The problem with that is that non-zero exit codes from externals are not always errors.
Elvish can handle that too. I am using Elvish as a daily driver, and this functionality is one of the most useful. This is what keeps me from switching to Nushell.
https://elv.sh/ref/language.html#exception-capture https://elv.sh/ref/language.html#try Also, exceptions are mentioned in other parts of the documentation, search for "exception" in that page.
As far as I understand, this is supposed to work, see #3858
Any news on this? #3858 was closed without any advancement.
Mhh we seem to properly suppress the non-zero exit code with try. But we do not return some easily digestable error, that can be processed in catch.
And ; sequences react to the non-zero exit.
/home/stefan/nushell〉try { diff }; echo test
diff: missing operand after 'diff'
diff: Try 'diff --help' for more information.
test
/home/stefan/nushell〉diff; echo test
diff: missing operand after 'diff'
diff: Try 'diff --help' for more information.
Great! This makes sense given these use cases:
- I use an external command that happens to write to stderr. I want to see that stream as it appears.
- I use an external command that can fail. I want my script to behave sanely and abort unless I use
try.
For the following use case, we have do -c!
- I run an external command that only writes to stderr when it fails. I want to propagate that as an error message in case of failure
〉do -c { diff }
Error: nu::shell::external_command (link)
× External command failed
╭─[entry #11:1:1]
1 │ do -c { diff }
· ──┬─
· ╰── External command failed
╰────
help: diff: fehlender Operand nach »diff«
diff: »diff --help« gibt Ihnen mehr Informationen.

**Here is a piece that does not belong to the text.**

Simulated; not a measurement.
{"formula": "Ni8Pt6Zn", "space_group": "P-1", "property": "relaxed structure and formation energy", "method": {"name": "r²SCAN", "program": "dft", "known_error": "On magnetic metals in our tests, it missed measured formation enthalpies by 0.08 eV per atom and volumes by 2% on average. Its competing phases and elements may have used any of our builds. Put on one zero, their energies agreed within 0.13 meV per atom in nine of ten, but about one magnetic run in fifty ended in another state."}, "notes": ["A learned potential took the relaxation's first steps, and DFT finished it. No distortion of lower symmetry was looked for, except any that an order of spins or orbitals brings, so the crystal may be unstable against one.", "The values with spin–orbit coupling rest on a further run, with no atom moved and the spins started along c. All the others leave it out.", "The hull is built from a list of measured and predicted phases of these elements, in the same method. Most of those were relaxed by a learned potential and then loosely by DFT, which in a few left the potential's cell as it was.", "In our tests the cohesive energies of 22 transition metals missed by 0.4 eV per atom on average, and a compound carries its elements' errors in proportion.", "The states at the Fermi level are averaged over about 0.1 eV.", "A label such as Ni1 counts that element's sites, in the structure's order.", "The formation energy is relative to ferromagnetic fcc Ni, fcc Pt and hcp Zn.", "Our list of phases has no other structure of this formula, so none was compared.", "r²SCAN can give a metal moments that are too large, or that the real one lacks, and can choose the wrong order."], "structure": {"cell": {"a": 4.577, "b": 6.915, "c": 6.937, "alpha": 95.32, "beta": 108.52, "gamma": 108.99}, "sites": [["Ni", "2i", 0.0605, 0.4677, 0.3315], ["Ni", "2i", 0.27, 0.8625, 0.3332], ["Ni", "2i", 0.3296, 0.3325, 0.6665], ["Ni", "2i", 0.3952, 0.8002, -0.0008], ["Pt", "2i", 0.1437, 0.9418, 0.6724], ["Pt", "2i", 0.1946, 0.3968, 0.9943], ["Pt", "2i", 0.4782, 0.2779, 0.343], ["Zn", "1a", 0, 0, 0]], "relaxed_in": "r²SCAN", "before_relaxation": {"source": "a calculated one from the Alexandria database", "space_group": "P-1", "cell": {"a": 4.62, "b": 6.977, "c": 6.994, "alpha": 94.94, "beta": 108.62, "gamma": 109.04}, "sites": [["Ni", "2i", 0.0611, 0.4676, 0.3318], ["Ni", "2i", 0.2714, 0.8631, 0.3335], ["Ni", "2i", 0.3314, 0.332, 0.6671], ["Ni", "2i", 0.3968, 0.8005, 0.0005], ["Pt", "2i", 0.1427, 0.9392, 0.6719], ["Pt", "2i", 0.1938, 0.3962, 0.9935], ["Pt", "2i", 0.4769, 0.2767, 0.3427], ["Zn", "1a", 0, 0, 0]]}}, "values": {"formation_energy_eV_per_atom": -0.139, "energy_above_hull_meV_per_atom": 43, "cohesive_energy_eV_per_atom": 4.99, "band_gap_eV": 0.0, "states_at_fermi_level_per_eV_per_atom": 0.89, "unenhanced_sommerfeld_coefficient_mJ_per_K2_per_mol_of_atoms": 2.09, "density_g_per_cm3": 14.74, "volume_Å3_per_atom": 12.81, "magnetic_order": "ferromagnetic", "kind_of_order_is_decided_in_this_method": true, "net_moment_μB_per_formula_unit": 8.12, "formation_energy_with_spin_orbit_eV_per_atom": -0.132, "band_gap_with_spin_orbit_eV": 0.0, "states_at_fermi_level_with_spin_orbit_per_eV_per_atom": 0.94, "dimensions_of_bonding": 3, "is_polar": false, "nearest_neighbours_Å": {"Ni–Pt": 2.54, "Pt–Zn": 2.59}, "neighbours": {"Ni1 and Ni3": "6 Pt at 2.54 to 2.67 Å and 6 Ni at 2.58 to 2.68 Å [cuboctahedron]", "Ni2": "6 Pt at 2.57 to 2.70 Å, 5 Ni at 2.58 to 2.64 Å and 1 Zn at 2.67 Å [cuboctahedron]", "Ni4": "6 Pt at 2.56 to 2.67 Å, 4 Ni (2 at 2.59, 1 at 2.61 and 1 at 2.66 Å) and 2 Zn at 2.61 and 2.66 Å [cuboctahedron]", "Pt1, Pt2 and Pt3": "8 Ni at 2.54 to 2.70 Å, 1 Zn at 2.59 to 2.69 Å and 3 Pt at 2.63 to 2.72 Å [cuboctahedron]", "Zn": "6 Pt (2 at 2.59, 2 at 2.60 and 2 at 2.69 Å) and 6 Ni (2 at 2.61, 2 at 2.66 and 2 at 2.67 Å) [cuboctahedron]"}, "lowest_mixture_of_other_formulas": [{"formula": "NiPt", "space_group": "P4/mmm", "share_of_atoms": 0.467, "formation_energy_eV_per_atom": -0.132, "structure_is_from": "the Materials Project"}, {"formula": "Ni3Pt", "space_group": "Pm-3m", "share_of_atoms": 0.4, "formation_energy_eV_per_atom": -0.09, "structure_is_from": "the Materials Project"}, {"formula": "PtZn", "space_group": "P4/mmm", "share_of_atoms": 0.133, "formation_energy_eV_per_atom": -0.632, "structure_is_from": "the Materials Project"}], "energy_above_that_mixture_meV_per_atom": 43}, "run_times": {"relaxation_and_ground_state": ["The learned potential PET-OMat, first guess at the structure, which DFT may not use (15 atoms): 7 s on 4 vCPUs (AMD EPYC).", "r²SCAN single point, 54 runs: from 8 s (15 atoms, 200 k-points, light settings) to 3.7 min (30 atoms, 100 k-points, spin-polarised, light settings) on 16 vCPUs, summing to 69 min.", "r²SCAN relaxation, 4 runs (spin-polarised): from 2.3 min (15 atoms, 224 k-points, 5 steps) to 4.3 min (15 atoms, 528 k-points, 4 steps) on 16 vCPUs (Intel Xeon), summing to 14 min.", "r²SCAN single point with band energies, 2 runs (15 atoms, 528 k-points, bands at 325 k-points, spin-polarised): 3.2 to 3.4 min each on 16 vCPUs (Intel Xeon).", "r²SCAN single point with density of states (15 atoms, 108 k-points, 864-point k-mesh for the density of states, spin-polarised): 57 s on 16 vCPUs (Intel Xeon).", "r²SCAN+SOC single point with density of states (15 atoms, 108 k-points, 864-point k-mesh for the density of states): 8.5 min on 16 vCPUs (Intel Xeon).", "Together these used 26 vCPU-hours."]}}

And for this last use case, we have do -s { … } | complete:
- I run an external command where “exit status ≠ 0” doesn’t mean failure and I want to handle that:
〉do -s { LANG=C diff /etc/profile.d/jre.sh /etc/profile.d/jre.csh } | complete
╭───────────┬──────────────────────────────────────────────────╮
│ stdout │ 3,4c3 │
│ │ < append_path '/usr/lib/jvm/default/bin' │
│ │ < export PATH │
│ │ --- │
│ │ > setenv PATH "${PATH}:/usr/lib/jvm/default/bin" │
│ │ │
│ stderr │ │
│ exit_code │ 1 │
╰───────────┴──────────────────────────────────────────────────╯
I’m not sure why do -i { … } | complete swallows the exit code, but this should be good. We just need to have more extensive documentation for 1. all these use cases and 2. the different kinds of errors do can handle, but everything should be good now!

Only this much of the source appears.